One True Way is set in North Carolina in the 1970s. Allie is the new kid in seventh grade, having moved from New Jersey after the death of her brother Eric and her parents’ separation. On her first day of school, Allie meets Sam (short for Samantha) and the two become friends. Sam is athletic and popular but not a great student, while Allie wants to be a reporter and joins the school paper. After interviewing Sam for her first column, Allie slowly realizes she is attracted to Sam, and eventually Sam admits her attraction to Allie. But their burgeoning relationship is threatened from all sides. Sam comes from a strict, religious family (the book title is also the name of her family church). Allie’s mother is more understanding but still objects to the relationship. There’s even a boy whose crush on Allie pulls her away from Sam.

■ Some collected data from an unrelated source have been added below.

Simulation summary

TaPd [P4/nmm], Au substituting for Pd, 1 in 16
functional: GGA-PBEsol
energy of substitution: 0.5 eV

δ′-Ti$_{2}$N [I4$_{1}$/amd], substitutional Mo impurity at the Ti site, 1 in 20
functional: GGA-PBEsol
energy of substitution: 1.3 eV

C54-TiSi$_{2}$, substitutional Lu impurity at the Ti site, 1 in 12
functional: r2SCAN+SOC
energy of substitution: 1.5 eV

Ni$_{13}$Au$_{3}$ intermetallic [Amm2], substitutional Pt impurity at the Au site (next to 2 Au and 10 Ni), 1 in 6
functional: r²SCAN
remark: doubtful: it includes the strain energy of another functional's geometry
energy of substitution: -0.8 eV

calcium platinum germanide Ca$_{2}$PtGe$_{3}$ [P6/mmm], substitutional Ba impurity at the Ca site (next to 8 Ge and 4 Pt), 1 in 8
functional: GGA-PBEsol
energy of substitution: 0.4 eV

Y2AgZn3Ga4 [P-4m2], Cd substituting for Zn (4-fold site), 1 in 12
functional: HSE
energy of substitution: 0.3 eV

SrMg$_{5}$In$_{2}$ intermetallic [Immm], substitutional Al impurity at the In site, 1 in 6
functional: PET-OMat-S (machine-learned potential)
remark: doubtful: it relaxed to a cell whose proportions differ from the given one's by over 8%
energy of substitution: 0.4 eV

Au2CuIn2Sn [P-4m2], Pt substituting for Cu, 1 in 4
functional: r²SCAN
energy of substitution: -0.4 eV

Computed values

At the DFT-r2SCAN level, the Ta-Mn-Fe compound Ta2MnFe3 in R-3m, rhombohedral shows a resistivity × MFP, worst axis of 12.6 ×10⁻¹⁶ Ω m² and a transport spin polarization of -24 %. At the DFT-r2SCAN level, the Cr-Fe-Rh compound CrFe5Rh6 in Immm, orthorhombic shows a resistivity × MFP, worst axis of 22.6 ×10⁻¹⁶ Ω m² and a transport spin polarization of 78 %.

DFT (PBE) gives MnFe2Ge (R-3m) ((0001) biaxial strain, ε = -1.5%) (remark: doubtful) a magnetic moment of 0.00 μB per atom. Experimentally, unstrained MnFe2Ge (alloy, P63/mmc) has a saturation moment per atom of 1.275 μB (10 K, SQUID magnetometry up to 5 T).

Homosexuality is not the only taboo topic openly discussed in One True Way; Christianity plays a central role in the story and its characters, a subject not often discussed in mainstream middle grade fiction. The depictions of people’s religious beliefs are quite diverse, reflecting the realities of differing beliefs under the umbrella of Christianity. Sam’s mother, for example, portrays the intolerance often associated with religious judgment of homosexuality; she calls a lesbian character an “abomination” and a “pervert” and reports alleged homosexual behavior to church leaders. However, the character Allie’s Methodist minister Reverend Walker, female and friends with a local lesbian couple, clearly represents a more open-minded Christian view. Reverend Walker talks openly with Allie about the flaws in Biblical arguments against homosexuality. “First Corinthians 14:35 says it’s shameful for a woman to speak in church. Can you imagine? And there are over two hundred verses dealing with slavery, but those verses don’t apply to our lives today. Maybe the same could be said for the Bible’s stance on homosexuality” (p. 132). Both characters come across as realistic, dimensional human beings rather than caricatures of narrow viewpoints. The result is a gentle portrayal of differing beliefs, a welcome change from more heavy-handed rhetoric.

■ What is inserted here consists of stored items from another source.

{"compound": "Ge₆Si₅Ta", "space_group": "P4̄m2", "system": "at 6 GPa", "method": "DFT (PBEsol)", "volume [Å^3/atom]": 20.4}
{"compound": "C₅Si₃Ti₂", "space_group": "P3m1", "method": "DFT (PBEsol)", "volume [Å^3/atom]": 11.3}
{"compound": "AlGa₂O₆Sc", "space_group": "Cm", "system": "+4.5% biaxial strain in the (001) plane", "method": "DFT-LDA", "volume [Å^3/atom]": 11.1}
{"compound": "InAlAsSb", "space_group": "Pmm2", "method": "DFT (PBE)", "volume [Å^3/atom]": 29.7}
{"compound": "NbO₆Pb₂Sc", "space_group": "Pmm2", "system": "+0.5% uniaxial strain along [010]", "method": "MACE-MPA-0+D3(BJ) (machine-learned potential)", "volume [Å^3/atom]": 14.1}
{"compound": "CdMgO₄Zn₂", "space_group": "P3m1", "method": "DFT (PBE)", "volume [Å^3/atom]": 13.4}
{"compound": "HfWN2", "space_group": "P-6m2", "method": "optB88-vdW", "volume [Å^3/atom]": 10.9}
{"compound": "BeSiN2", "space_group": "P-6m2", "method": "DFT-LDA", "volume [Å^3/atom]": 9.2, "measured": "BeSiN2 (Pna21): volume 8.36 Å³/atom (diffraction)"}
{"compound": "O₂PbSn", "space_group": "P4/nmm", "method": "DFT-LDA", "volume [Å^3/atom]": 17.8}
{"compound": "CsKH6SnO6", "space_group": "R3", "method": "r2SCAN meta-GGA", "volume [Å^3/atom]": 11.7}
{"compound": "SbScSeTe₂", "space_group": "P2₁/m", "system": "-3% biaxial strain in the (001) plane", "method": "PBE+D3(BJ)", "volume [Å^3/atom]": 27.9}
{"compound": "Co2AgCu2", "space_group": "R-3m", "method": "DFT (PBEsol)", "volume [Å^3/atom]": 12.1}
formula, functional, remark, barrier height from the separately adsorbed reactants [eV]
reaction of adsorbed cyclo[CCCCHCH(O)CH] with adsorbed O to adsorbed cyclo[CCCCCH(O)CH] and OH on Mo(110), RPBE//rev-vdW-DF2, -, 1.78
adsorbate reaction NH* + O* ⟶ OH* + N* on the (0001) surface of ruthenium, optB88-vdW//rev-vdW-DF2, the same calculation in rev-vdW-DF2 missed its lab check, 1.75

DFT results

Crystal; Space group; Method; Stokes shift energy of trivalent cerium [eV]
Ca2AlF7; Pnma; PBEsol ΔSCF; 0.12
CsLaP2S6; P21/c; PBEsol ΔSCF; 0.62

DFT results

Ti on In's site near the interface of amorphous Al2O3 on amorphous In3GaZn2O8, 2.3 Å into the amorphous In3GaZn2O8 from interface 1 by DFT-r2SCAN (remark: one site in one model; shallow levels aren't counted) -> stable defect charge from VBM to CBM of amorphous In₃GaZn₂O₈ 1 e
O vacancy near the amorphous HfO₂/amorphous In₃GaZn₂O₈ interface, at a depth of 3.9 Å in amorphous In₃GaZn₂O₈ from interface 2, 4-fold coordinated by In by HISS (remark: one site in one model; shallow levels aren't counted; the defect moves or rebonds away from this site; a lower structure may be missing) -> stable defect charge from VBM to CBM of amorphous In₃GaZn₂O₈ 2 e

DFT results

Compound & Space group & System & Functional & E$_{vac}$ − E$_{F}$ [eV] \\
\hline
Zr$_{4}$SnC$_{2}$Se(11$\bar{2}$0) surface & P$\bar{6}$m2, hexagonal & 6.8 Å thick film & PBEsol & 3.38 \\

| Crystal | Space group | Functional | Density of states within about 0.4 eV of the Fermi energy [states/eV per atom] |
|---|---|---|---|
| LaY3Te4 | Cmmm | GGA-PBEsol | 0.613 |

DFT results

Q: What does SevenNet-l3i5 (machine-learned potential) give for BaSrBi2S5 [Cm] (+2.4% shear strain between [100] and [010])?
A: The energy relative to the unstrained cell is 1.119 meV/atom and the shear stress is 0.498 GPa.

Q: What does CHGNet 0.3.0 (machine-learned potential) give for CuSnF6 [P-1] (-1.5% uniaxial strain along [010])?
A: The volume is 14 Å³/atom.
Measurements on unstrained CuSnF6 (P-1) find a volume of 13.44 Å³/atom (diffraction).

Task: estimate the GGA-PBEsol result for TiMoAuAl [Pmmm].
Answer: lowest optical phonon at the zone centre (negative if imaginary) 115.5 cm⁻¹, electron-phonon coupling constant λ 0.352 and electrons' mean free path at 300 K 5.966 nm

Task: estimate the r²SCAN result for K2CdTe2 [Ibam].
Answer: lowest optical phonon at the zone centre (negative if imaginary) 45.63 cm⁻¹, mean electronic relative permittivity 4.489 and long-wavelength refractive index (mean over directions) 2.119

Task: estimate the GGA-PBEsol result for Sn7S3Se4 [R3m] (on the lattice of Pb7S3Se4) (remark: doubtful).
Answer: mean distance to the nearest neighbour 2.990 Å

Q: What does HSE06 give for Ti4Se5 [I4/m]?
A: The formation energy is -1.1 eV/atom.

Q: What does LDA give for tungsten dioxide [Fm-3m]?
A: The volume is 10 Å³/atom.
When WO2 (P21/c) is measured, the volume is 11.09 Å³/atom (diffraction).

Q: What does LDA give for AlNiP [P-6m2]?
A: The density of states within about 0.2 eV of the Fermi level is 0.362 states/eV per atom and the mean Fermi velocity is 7.948 10⁵ m/s.

Task: estimate the HISS result for Cd4SnSiO8 [P2/m].
Answer: volume 12 Å³/atom

Task: estimate the HSE06 result for MnGa2Se4 [I-4] (-3.6% biaxial strain in the (001) plane).
Answer: lattice constant a 5.541 Å, lattice constant c 11.25 Å, density 4.905 g/cm³, mean distance to the nearest neighbour 2.434 Å, shortest distance from Se to its first shell of neighbours 2.415 Å and longest distance from Se to its first shell of neighbours 2.540 Å
Experimentally, unstrained MnGa2Se4 (I-4) has a = 5.676, c = 10.76 Å (diffraction).

Q: What does BLYP give for Li2MgBr2Cl2 [Cmmm]?
A: The electron effective mass is 0.35 m_e.

Q: What does HSE06 give for AlSH [P-6m2]?
A: The calculated band gap is 0.0 eV.

Task: estimate the TPSS result for Hf3CuAl3Si2 [P-62m].
Answer: density of states within about 0.2 eV of the Fermi level 0.344 states/eV per atom

Task: estimate the LDA result for zinc-blende cadmium telluride.
Answer: calculated band gap 0.6 eV
In experiments on it, the band gap is 1.5 eV (sphalerite, at Γ).

Task: estimate the r2SCAN+SOC result for Zr2PtAl3 [P3m1] (on the lattice of Ti2PtAl3).
Answer: density of states within about 0.2 eV of the Fermi level 0.706 states/eV per atom

Q: What does r²SCAN give for Be2CuGaSe4 [I-42m]?
A: The volume is 19 Å³/atom.

Q: What does GLLB-SC give for BeZn2SeTe2 [P3m1]?
A: The electron effective mass is 0.14 m_e.

Q: What does r2SCAN+SOC give for LiTiTe2 [P-3m1] (on the lattice of LiScTe2)?
A: The magnetic moment is 0.3 μB/atom.

Task: estimate the PET-OMAD-S+D3(BJ) (machine-learned potential) result for InGa5BAs7 [R3m] (-1.5% uniaxial strain along [0001]) (remark: without LO-TO splitting).
Answer: highest zone-center phonon 638 cm-1

Q: What does GGA-PBEsol give for Ta3Sn2PbSe6 [P-62m]?
A: The bulk modulus is 66 GPa.

Q: What does HSE12s give for SrNiSi [P4/nmm]?
A: The density of states within about 0.2 eV of the Fermi level is 0.591 states/eV per atom.

Q: What does GGA-PBEsol give for K2HgSnSe4 [I-42m] (+3% biaxial strain in the (001) plane) (remark: without LO-TO splitting)?
A: The highest zone-center phonon is 230 cm-1.

Task: estimate the LDA result for Ag4Zn [Immm] (remark: doubtful: it includes the strain energy of another functional's geometry).
Answer: formation energy 0.0 eV/atom

Q: What does LAK give for MgZnSSe [Pmm2] (-1% biaxial strain in the (001) plane)?
A: The volume is 23 Å³/atom.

The supporting characters are also realistic, and I particularly related to Allie’s relationship with her mother. Upon hearing her daughter is attracted to another girl, Allie’s mother isn’t supportive, but she doesn’t outright object, saying, “I’m sorry, Allie. I’m usually so tolerant, but somehow it’s different when it’s your own daughter” (p. 112).

When Allie talks about her fear of hurting her mother by being openly gay, I was struck by the memory of my own fear about hurting my mom by coming out, and balancing that fear with the desire to be completely, wholly myself.

These familiar pangs of understanding reinforce my belief that One True Way is sorely needed, for not just young gay and lesbian readers but for all young readers. As authors and illustrators begin to ask difficult questions about writing from someone else’s viewpoint (see Grace Lin’s excellent blog post here), Shannon Hitchcock’s perspective of same-sex first love might be pushed aside for a book written by an openly lesbian author. But Hitchcock has tried to create work that speaks to gay kids and those who care about them. Hitchcock notes that her manuscript was reviewed by “a minister, a lesbian, a gay man, and the mother of a gay son” (p. 207) prior to publication. The result is a story that appeals to any reader who is interested in a young person’s journey to self-awareness through relationships with peers, family, and religious communities.

But the best part of One True Way is the gentle tickle of first love, the moment when two people realize the other feels something too. When Sam and Allie acknowledge their feelings for each other and touch hands, the moment fairly lifts off the page, taking my young, romantic heart with it. One True Way works because it reinforces the universality of the human experience, in religion and in love. Readers are fortunate to have a book like this one.